Each container in a pod has its own image. Currently, the only type of image supported is a Docker Image.
You create your Docker image and push it to a registry before referring to it in a kubernetes pod.
The image
property of a container supports the same syntax as the docker
command does, including private registries and tags.
Kubernetes has native support for the Google Container Regisry, when running on Google Compute Engine. If you are running your cluster on Google Compute Engine or Google Container Engine, simply use the full image name (e.g. gcr.io/my_project/image:tag) and the kubelet will automatically authenticate and pull down your private image.

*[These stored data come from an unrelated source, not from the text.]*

a (10-10)-oriented hexagonal Laves phase TaCr2 surface (12.6 Å thick layer) was studied in PBEsol (remark: doubtful), where its mean nearest-neighbour (NN) spacing equals 2.483 Å, its separation of the film's two opposite outermost atomic planes equals 11.13 Å and its minimum interatomic distance equals 2.220 Å.

Within PBE, a (110)-oriented NbWCr2N2 surface in No. 99 (8.5 Å thick layer) (remark: doubtful) is found to have a mean nearest-neighbour (NN) spacing of 2.029 Å, a separation of the film's two opposite outermost atomic planes of 6.901 Å and a minimum interatomic distance of 1.950 Å.

Within PBEsol, the (110) surface of zinc-blende GaP in F-43m (13.5 Å film) is found to have a mean nearest-neighbour (NN) spacing of 2.337 Å, a separation of the film's two opposite outermost atomic planes of 11.95 Å and a minimum interatomic distance of 2.317 Å.

Within r²SCAN, a (010)-oriented TaVO5 surface in No. 11 (9.3 Å thick layer) is found to have a mean nearest-neighbour (NN) spacing of 1.787 Å, a separation of the film's two opposite outermost atomic planes of 8.533 Å and a minimum interatomic distance of 1.597 Å.

a (001)-oriented Cu surface (10.9 Å thick layer) was studied in PBE, where its mean nearest-neighbour (NN) spacing equals 2.543 Å, its separation of the film's two opposite outermost atomic planes equals 9.002 Å and its minimum interatomic distance equals 2.531 Å.

Within LDA, a (11-20)-oriented LiNbO3-type LiTaO3 surface (7.6 Å thick layer) is found to have a mean nearest-neighbour (NN) spacing of 1.888 Å, a separation of the film's two opposite outermost atomic planes of 7.426 Å and a minimum interatomic distance of 1.786 Å.

a (11-20)-oriented MgReN2 surface in No. 194 (5.8 Å thick layer) was studied in r²SCAN, where its mean nearest-neighbour (NN) spacing equals 2.011 Å, its separation of the film's two opposite outermost atomic planes equals 4.572 Å and its minimum interatomic distance equals 1.924 Å.

a (10-10)-oriented RuNi2Si6 surface in No. 164 (13.3 Å thick layer) was studied in PBEsol, where its mean nearest-neighbour (NN) spacing equals 2.319 Å, its separation of the film's two opposite outermost atomic planes equals 12.01 Å and its minimum interatomic distance equals 2.216 Å.

The (11-20) surface of GaAlAsSb in P3m1 (6.3 Å film) was studied in r²SCAN, where its mean nearest-neighbour (NN) spacing equals 2.485 Å, its separation of the film's two opposite outermost atomic planes equals 4.851 Å and its minimum interatomic distance equals 2.407 Å.

Within PBE, a (010)-oriented HfVO4 surface in No. 65 (10.0 Å thick layer) is found to have a mean nearest-neighbour (NN) spacing of 1.951 Å, a separation of the film's two opposite outermost atomic planes of 9.004 Å and a minimum interatomic distance of 1.834 Å.

Within r²SCAN, the (0001) surface of LiHg3 in P63/mmc (9.6 Å film) (remark: doubtful) is found to have a mean nearest-neighbour (NN) spacing of 2.994 Å and a minimum interatomic distance of 2.892 Å.

a (11-20)-oriented AuYS2 surface in No. 156 (4.4 Å thick layer) was studied in PBE (remark: doubtful: the cells may differ in a second way, such as a distortion that only some of them made, so their differences needn't come from the stated change), where its mean nearest-neighbour (NN) spacing equals 2.455 Å and its minimum interatomic distance equals 2.374 Å.

a (001)-oriented pyrite-type AuSb2 surface (10.2 Å thick layer) was studied in PBE, where its mean nearest-neighbour (NN) spacing equals 2.747 Å, its separation of the film's two opposite outermost atomic planes equals 8.142 Å and its minimum interatomic distance equals 2.723 Å.

a (11-20)-oriented WSiC2 surface in No. 156 (6.2 Å thick layer) was studied in PBEsol, where its mean nearest-neighbour (NN) spacing equals 1.877 Å, its separation of the film's two opposite outermost atomic planes equals 5.024 Å and its minimum interatomic distance equals 1.769 Å.

Within PBEsol, the (100) surface of Li2Sr2CTe in Pmn21 (4.1 Å film) is found to have a mean nearest-neighbour (NN) spacing of 2.411 Å, a separation of the film's two opposite outermost atomic planes of 3.141 Å and a minimum interatomic distance of 2.123 Å.

Within PBEsol, a (110)-oriented NbNiSi surface in No. 216 (6.0 Å thick layer) is found to have a mean nearest-neighbour (NN) spacing of 2.370 Å, a separation of the film's two opposite outermost atomic planes of 4.093 Å and a minimum interatomic distance of 2.324 Å.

Docker stores keys for private registries in a .dockercfg
file. Create a config file by running docker login <registry>.<domain>
and then copying the resulting .dockercfg
file to the kubelet working dir.
The kubelet working dir varies by cloud provider. It is /
on GCE and /home/core
on CoreOS. You can determine the working dir by running this command:
sudo ls -ld /proc/$(pidof kubelet)/cwd
on a kNode.
All users of the cluster will have access to any private registry in the .dockercfg
.
Be default, the kubelet will try to pull each image from the specified registry.
However, if the imagePullPolicy
property of the container is set to IfNotPresent
or Never
,
then a local image is used (preferentially or exclusively, respectively).
This can be used to preload certain images for speed or as an alternative to authenticating to a private registry.
Pull Policy is per-container, but any user of the cluster will have access to all local images.